Yeah. I'm married to her now.
>Be me
>Just moved out of the city to a new rural town
>My family was deeply rooted to the Southern Baptist Church, like the "fags go to hell!" picketing kinds of people
>Personally, I hated it
>Soon after moving we started looking for a church
>Found one, got rooted in
>They offered a program for getting out of cults, and I was interested since I still had the old church breathing down my neck
>Started attending the service they offered
>Showed up, everyone except for the leaders and the helpers had some sort of ties to cults
>Scientologists, Mormons, Muslims, Satanists, people who were involved with lodges
>And one girl that was also trying to escape a branch of a Baptist Church
>We'll call her Kay
>Kay and I were partnered up together for the program
>Went through it together for a couple months, and got to know her real well
>Native American girl, family was extremely poor, had shit relationship with her parents, solid 8/10 though with just the cutest face
>I always portrayed her in my mind as "The Church cutie" that I had zero chances with
>One day we were in one of the services that takes place before the actual church service
>My family didn't show up and I was stuck there all alone
>She comes up to me and offers to let me sit with her family
>At first I try to say that my family will show up eventually, but eventually lose hope and just join her
>She has me sitting next to her and she's blushing, brushing her hand against mine, being really obvious that something's up
>End of church service rolls around
>She asks me if I have Facebook
>I don't, but I tell her she can give me her number so I can try to talk to her later
>She lights up and does, gives it to me on a torn corner from her notes
>I text her a couple hours later, for her to respond almost immediately
>We text back and forth for about two hours
cont.

cont.


>Seriously it's only been a couple of hours and this is our very first time talking in a non-church related manner
>We start to flirt just a bit, asking if there's anyone we like at the church
>I'm trying to keep things broad and unattached, but it's clear she's hiding something
>I drop a little hint that I may be interested in her
>She just comes out and tells me she's had a massive crush on me ever since we started working together
>I just tell her I'll give her a chance, and it makes her day
>By the next night, we're officially bf/gf
>A few days pass, and she writes me up a massive handwritten letter
>"I love you" "I pray to God every night for a man in my life" "I knew you were the one on the very first morning we started talking" etc.
>Not gonna lie, that right there had me hooked
>I allowed what was at first "me giving her a chance" to become an actual thing
>Months pass, and we're going extremely stable
>We start to sext and have phone sex, because why not, masturbation isn't stated as a sin right?
>This goes on for weeks, until I officially decide to sneak over to her place
>That night, mere hours before church and us finishing the program together, we lost our virginity

Just kinda stopped because I can tell this thread is pretty much dead and no one's interested.
Long story short, we went through a sad period where we were isolated from each other because our parents caught us fucking, and eventually we ran away together to live in a different city.

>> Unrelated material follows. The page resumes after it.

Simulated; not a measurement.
{"material": "amorphous Ta₀.₆Al₀.₄O₂.₁ on GaN", "family": "amorphous insulators on GaN and silicon carbide", "design": {"channel": "GaN", "host": "Ta", "guest": "Al", "share": 0.4, "nitrogen": 0}, "what": "one periodic stack of amorphous Ta₀.₆Al₀.₄O₂.₁ and GaN(0001), with two interfaces", "formula": "Al14Ga120Ta22H18N120O85", "method": "Quenched from the melt with the learned potential PET-MAD, and partly relaxed in r²SCAN with the channel's inner planes held. The barriers use this stack's line-up, HSE06 edges for the channel, and dielectric-dependent PBE0 edges for the vibrating glass. The channel is two mirrored halves, whose backs are capped with hydrogen and face each other across a gap.", "check_against_measurements": {"summary": "Barriers for holes were compared with 18 photoemission values from three groups, mostly of simple oxides on GaN. A change of insulator within one group's values was 0.63 eV off, against 1.03 eV for predicting no change, but among the metal oxides alone it was hardly better than predicting no change. Barriers for electrons failed the same check (1.6 eV off, no better than no change), and oxynitrides, the interface's own dipole and the other properties are unchecked.", "properties": {"barrier for holes": {"bar": "missed, with an error in a change of 0.63 eV, where 0.5 was allowed and predicting no change gives 1.03", "least_change_taken_as_resolved": "0.65 eV"}}, "failed": {"barrier for electrons": "an error in a change of 1.63 eV, against a bar of 0.50 and 1.60 for predicting no change"}}, "known_limit": "Against 12 measured cases on GaN and SiC, ten of this method's conduction edges were within about 0.8 eV, as often high as low. MgO's was about 3 eV too low, and that of an oxide of Al and Ti 1.5 eV too high. So a change in the barrier for electrons between insulators was no better than predicting none.", "caveats": ["By our own rule, a cell is partly crystallised if its cations' strongest Bragg peak is over half a perfect crystal's. Glassy ones have 0.15 to 0.4 of it, and some lie between.", "The hybrid's gaps of these glasses can miss those of real films by about 2 eV either way. Silica's is 9.9 eV against a measured 8.9 (Afanas'ev and Stesmans, 2000), and MgO's barriers on GaN are 2.3 eV for holes and 0.1 for electrons, against a measured 1.2 and 2.8 (Supardan and colleagues, 2019)."], "against_photoemission": "This very pair 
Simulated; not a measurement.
{"material": "amorphous In₅₃Ga₂₇Zn₂₀ oxide", "family": "amorphous oxide semiconductors", "design": {"base": "In", "second": "Zn", "second_percent": 20, "third": "Ga", "third_percent": 27, "fourth": null, "fourth_percent": 0}, "nominal_atomic_percent": {"Ga": 11.25, "In": 22.08, "O": 58.33, "Zn": 8.33}, "method": "One cell of this glass, which learned potentials quenched from the melt and DFT then relaxed. One cell's values scatter about the glass's. Springs kept the hot anions from pairing. So fast a quench leaves more disorder than a real glass has, and the composition may really crystallise or unmix. VASP then calculated the cells in r²SCAN+rVV10 at one k-point, without spin. A cell counts as relaxed if no force is over 0.15 eV/Å. A learned potential proposes how the ions follow a strain or a field, and directions in which it slides are pinned. That can leave one cell's modulus a fifth too high. The moduli are Voigt's averages, an upper bound. Neighbours are counted within 1.32 times the cation's usual distance to its three nearest anions, and their means are over the cations. The mean bond length averages each kind of bond's median. The formation energy is from the elements' crystals and molecules, whose runs had their own cutoff and k-meshes, with no correction. The electrons' responses are plain r²SCAN's. The spectrum is of independent electrons on a finer mesh, with the empty bands raised by HSE06's shift. Tauc's line is fitted where α is 30,000 to 200,000 per cm, and no gap is given where it ends well below the cells' lowest transitions. The index is at 633 nm, from ε∞ in a finite field, with that spectrum's dispersion.", "check_against_measurements": {"summary": "Against measurements on dense films and bulk glasses of oxides and oxynitrides, this method's mean error, and its root-mean-square error in a change, were: density 1% low and 5% (45 cases); Young's modulus 18% low and 21% (29 cases); index 1% high and 3% (34 cases); dielectric constant κ 3% low and 37% (76 cases); Tauc gap 13% low and 23% (31 cases, and 1 with no value). Over amorphous materials of all sorts, they were 1% high and 2% for 50 bond lengths, and 1% high and 13% for 53 coordination numbers. No formation energy or thermal conductivity was compared.", "properties": {"density": {"bar": "met", "least_change_taken_as_resolved": "12%"}, "Young's modulus": {"bar": "missed, with an error in a change of 21% (23% among films), against a bar of 11% and 64% for predicting no change", "least_change_taken_as_resolved": "26%"}, "refractive index": {"bar": "missed, with an error in a change of 4.1% among films, against a bar of 3.5% and 19% for predicting no change", "least_change_taken_as_resolved": "7%"}, "dielectric constant κ": {"bar": "missed, with an error in a change of 37% (45% among films), against a bar of 15% and 90% for predicting no change", "least_change_taken_as_resolved": "57%"}, "mean bond length": {"bar": "missed, with an error in a change of 2.7% among films, against a bar of 2% and 22% for predicting no change", "least_change_taken_as_resolved": "4%"}, "mean coordination number": {"bar": "missed, with an error in a change of 13% (15% among films), against a bar of 10% and 69% for predicting no change", "least_change_taken_as_resolved": "17%"}}}, "atoms_in_the_cell": {"Ga": 11, "In": 21, "O": 57, "Zn": 9}, "density_g_per_cm3": 6.317, "youngs_modulus_gpa": 106.269, "mean_coordination": 5.098, "mean_bond_length_angstrom": 2.066, "formation_energy_ev_per_atom": -1.797, "static_dielectric_constant": 15.522, "bulk_modulus_gpa": 109.414, "shear_modulus_gpa": 39.708, "hse06_gap_between_levels_at_gamma_ev": 2.499, "failures": [], "structure_from_the_learned_potential": {"cubic_cell_side_angstrom": 10.748, "positions_angstrom": {"Ga": [[9.826, 2.636, 9.806], [7.951, 5.533, 10.373], [0.91, 1.39, 7.66], [6.03, 1.983, 6.14], [2.98, 6.912, 0.556], [8.69, 10.371, 7.457], [3.403, 4.678, 5.896], [8.684, 0.553, 0.515], [2.775, 10.113, 9.731], [5.326, 9.503, 0.548], [8.15, 0.523, 4.659]], "In": [[6.355, 1.398, 9.404], [5.553, 9.84, 3.965], [9.233, 6.472, 7.211], [9.612, 5.462, 4.104], [6.281, 4.735, 7.889], [8.135, 8.222, 4.646], [5.469, 7.224, 5.836], [10.385, 8.094, 1.817], [2.074, 1.999, 0.422], [0.222, 5.595, 10.408], [10.449, 2.03, 2.54], [2.733, 9.781, 2.521], [6.223, 1.433, 2.181], [3.059, 6.926, 8.128], [8.242, 8.545, 9.895], [4.841, 4.344, 0.434], [2.787, 2.065, 4.551], [1.352, 7.331, 4.894], [5.916, 4.119, 4.117], [0.253, 10.434, 5.031], [1.688, 4.599, 2.533]], "O": [[8.471, 1.441, 9.603], [4.646, 5.687, 7.202], [1.474, 4.103, 0.463], [1.309, 9.033, 6.181], [10.624, 1.634, 0.427], [9.324, 8.443, 8.101], [8.772, 7.218, 2.884], [2.16, 6.106, 6.393], [7.649, 6.07, 8.669], [6.598, 8.192, 0.376], [2.235, 0.994, 8.89], [2.272, 10.655, 0.665], [6.932, 3.639, 6.278], [5.283, 3.235, 2.27], [7.969, 1.262, 6.535], [3.852, 8.36, 1.254], [1.825, 2.065, 2.604], [1.171, 7.188, 0.629], [3.548, 0.07, 4.413], [6.453, 1.377, 4.376], [2.04, 8.587, 9.033], [0.711, 6.384, 3.186], [9.379, 9.624, 0.578], [2.611, 3.574, 7.268], [7.643, 9.999, 3.398], [10.274, 4.079, 2.62], [7.46, 6.666, 5.941], [9.215, 6.848, 0.114], [10.68, 2.873, 8.21], [9.795, 1.334, 4.349], [9.061, 9.842, 5.663], [9.88, 4.539, 6.087], [4.548, 2.976, 5.368], [3.163, 8.213, 4.087], [10.014, 7.18, 5.365], [0.682, 9.485, 3.156], [4.147, 8.436, 7.071], [4.855, 10.531, 2.116], [2.221, 4.08, 4.487], [4.598, 5.645, 4.641], [4.625, 10.059, 9.64], [1.436, 1.196, 5.912], [3.554, 5.584, 1.814], [8.326, 1.879, 1.847], [7.823, 4.453, 3.586], [5.189, 1.299, 7.65], [7.237, 10.047, 8.574], [10.446, 0.037, 7.884], [3.712, 6.023, 9.892], [0.221, 5.934, 8.393], [6.282, 3.579, 9.591], [9.225, 4.183, 10.623], [3.943, 2.584, 10.381], [6.785, 5.327, 1.014], [6.692, 0.336, 0.428], [6.23, 9.323, 5.845], [5.978, 7.735, 3.54]], "Zn": [[8.888, 2.973, 6.335], [7.044, 7.132, 1.952], [4.235, 6.89, 3.105], [8.329, 3.929, 1.809], [0.458, 8.948, 8.028], [5.478, 9.774, 7.729], [3.583, 2.449, 8.447], [3.153, 9.496, 5.779], [0.857, 4.491, 7.212]]}}, "structure_relaxed_by_dft": {"cubic_cell_side_angstrom": 10.714, "positions_angstrom": {"Ga": [[9.784, 2.608, 9.758], [7.895, 5.488, 10.348], [0.907, 1.411, 7.625], [6.031, 1.983, 6.137], [2.976, 6.889, 0.541], [8.646, 10.337, 7.444], [3.396, 4.657, 5.866], [8.659, 0.531, 0.507], [2.751, 10.075, 9.699], [5.305, 9.477, 0.556], [8.129, 0.538, 4.642]], "In": [[6.3, 1.415, 9.405], [5.535, 9.834, 3.964], [9.212, 6.455, 7.18], [9.586, 5.444, 4.079], [6.277, 4.754, 7.844], [8.103, 8.201, 4.628], [5.435, 7.211, 5.801], [10.354, 8.053, 1.809], [2.083, 1.979, 0.402], [0.21, 5.553, 10.374], [10.432, 2.002, 2.534], [2.713, 9.781, 2.53], [6.203, 1.44, 2.175], [3.025, 6.878, 8.098], [8.202, 8.48, 9.856], [4.821, 4.335, 0.427], [2.798, 2.058, 4.526], [1.343, 7.326, 4.869], [5.907, 4.121, 4.102], [0.247, 10.409, 5.036], [1.691, 4.596, 2.512]], "O": [[8.416, 1.426, 9.558], [4.616, 5.658, 7.168], [1.508, 4.072, 0.434], [1.305, 9.006, 6.178], [10.598, 1.612, 0.41], [9.296, 8.411, 8.074], [8.742, 7.188, 2.878], [2.141, 6.083, 6.354], [7.631, 6.085, 8.649], [6.563, 8.145, 0.374], [2.21, 1.013, 8.888], [2.247, 10.606, 0.668], [6.938, 3.641, 6.256], [5.245, 3.23, 2.27], [7.933, 1.259, 6.53], [3.839, 8.332, 1.271], [1.841, 1.996, 2.589], [1.164, 7.149, 0.613], [3.561, 0.077, 4.427], [6.415, 1.371, 4.362], [2.031, 8.536, 9.016], [0.716, 6.38, 3.154], [9.361, 9.567, 0.562], [2.585, 3.553, 7.251], [7.622, 9.983, 3.365], [10.271, 4.056, 2.595], [7.425, 6.64, 5.933], [9.178, 6.804, 0.134], [10.578, 2.876, 8.126], [9.772, 1.373, 4.369], [9.025, 9.813, 5.64], [9.858, 4.544, 6.057], [4.539, 2.989, 5.361], [3.152, 8.208, 4.079], [9.98, 7.175, 5.339], [0.663, 9.47, 3.155], [4.125, 8.398, 7.065], [4.819, 10.519, 2.114], [2.201, 4.058, 4.46], [4.58, 5.639, 4.603], [4.603, 10.04, 9.612], [1.457, 1.191, 5.888], [3.544, 5.559, 1.804], [8.312, 1.86, 1.852], [7.815, 4.423, 3.576], [5.161, 1.307, 7.64], [7.202, 9.997, 8.573], [10.414, 0.047, 7.848], [3.748, 6.003, 9.852], [0.242, 5.933, 8.366], [6.304, 3.612, 9.565], [9.195, 4.155, 10.585], [3.994, 2.535, 10.349], [6.739, 5.299, 1.038], [6.669, 0.324, 0.439], [6.221, 9.307, 5.843], [5.961, 7.732, 3.54]], "Zn": [[8.894, 2.96, 6.354], [7.017, 7.099, 1.954], [4.216, 6.897, 3.07], [8.316, 3.903, 1.803], [0.452, 8.916, 8.017], [5.459, 9.715, 7.73], [3.589, 2.434, 8.407], [3.142, 9.485, 5.794], [0.853, 4.492, 7.159]]}}, "run_times": ["melt and quench on the learned potential PET-MAD-S 1.6 (with VASP's single points, to correct its pressure), 6 runs (96 to 101 atoms): 3,752 to 6,422 s each on 16 vCPUs (AMD EPYC).", "r²SCAN+rVV10 relaxation in VASP, 6 runs (96 to 101 atoms): 3,044 to 8,269 s each on 16 vCPUs (AMD EPYC, Intel Xeon).", "r²SCAN response to a field in VASP, 4 runs (96 to 101 atoms): 2,770 to 4,778 s each on 16 vCPUs (AMD EPYC).", "r²SCAN+rVV10 force constants in VASP, 4 runs (96 to 101 atoms): 1,711 to 2,387 s each on 16 vCPUs (AMD EPYC, Intel Xeon).", "r²SCAN+rVV10 elastic constants in VASP, 6 runs (96 to 101 atoms): 3,073 to 5,796 s each on 16 vCPUs (AMD EPYC, Intel Xeon).", "HSE06 levels in VASP, 4 runs (96 to 101 atoms): 224 to 494 s each on 16 vCPUs (AMD EPYC, Intel Xeon).", "r²SCAN optical spectrum in VASP, 4 runs (96 to 101 atoms): 1,130 to 2,651 s each on 16 vCPUs (AMD EPYC, Intel Xeon)."]}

We've adopted a sweet baby boy, and allowing her into my heart has been the best decision I've ever made. Even if I did have to sacrifice pretty much everything for a girl that I wasn't even too sure I was interested in.
I love her.

And I understand that whole "I don't belong here" thing, but this board is home to me. I was once one of you guys, a NEET KHV grown ass man that was at best a 2/10. But I managed to escape that, and I visit this board every once in a while to try to encourage people because you all can too. No one is stuck here. You just have to break free. You can have what you want if you leave this godforsaken dark corner of the internet. It has nothing to offer you except self-loathing. You robots out there can find love too.

Wished you would've continued
The story. I was digging it

>adopted
KEK

I am watching the sopranos rn, currently on season two ep 11

Well I liked your story user. I'm too autistic for religion, but maybe one day I'll find someone who has the same desire for me as I do for them. I'm glad your life has gotten better :)

What a story. Much love user.

Yes, two times. Both happened at uni.
(Before you read this, I should add that this happened when I was 32/33)

1) Stunningly beautiful brunette girl, just turned 20, supermodel figure and enchanting deer eyes that soak in your soul. Sees me holding a presentation and starts looking at me a lot. Next week, my sister tells me that a friend of her friend (the girl) asked her to ask my sister if I had a gf. I see her a couple of times in seminars and she always laughs at my jokes, tries to get into conversations with me, and one time even tries to blandly bump into me. Sees me in the crowded uni hallway and says "Hello" with a really dreamy look. This goes on for about 1 year. I always ignored her or blender her out in a friendly manner.

2) Some Asian girl (22) who always wears black and is a super anime geek is in a class with me. There's a part in the beginning where we have to pick a partner and lead him through the building with his/her eyes closed. (some sort of trust exercise) I'm assigned to Asian girl. She closes her eyes and I lead her. Our hands touch at various points. For the rest of the semester, she always wants to sit beside me, talk to me, indirectly asks me out once, gets really close at times, asks me for my number, always wants to hug when we say goodbye. Tells me I'm funny and that she doesn't have a bf and bla bla. I play it nice and let her down easy.

I suppose they have some kind of daddy feeling towards me.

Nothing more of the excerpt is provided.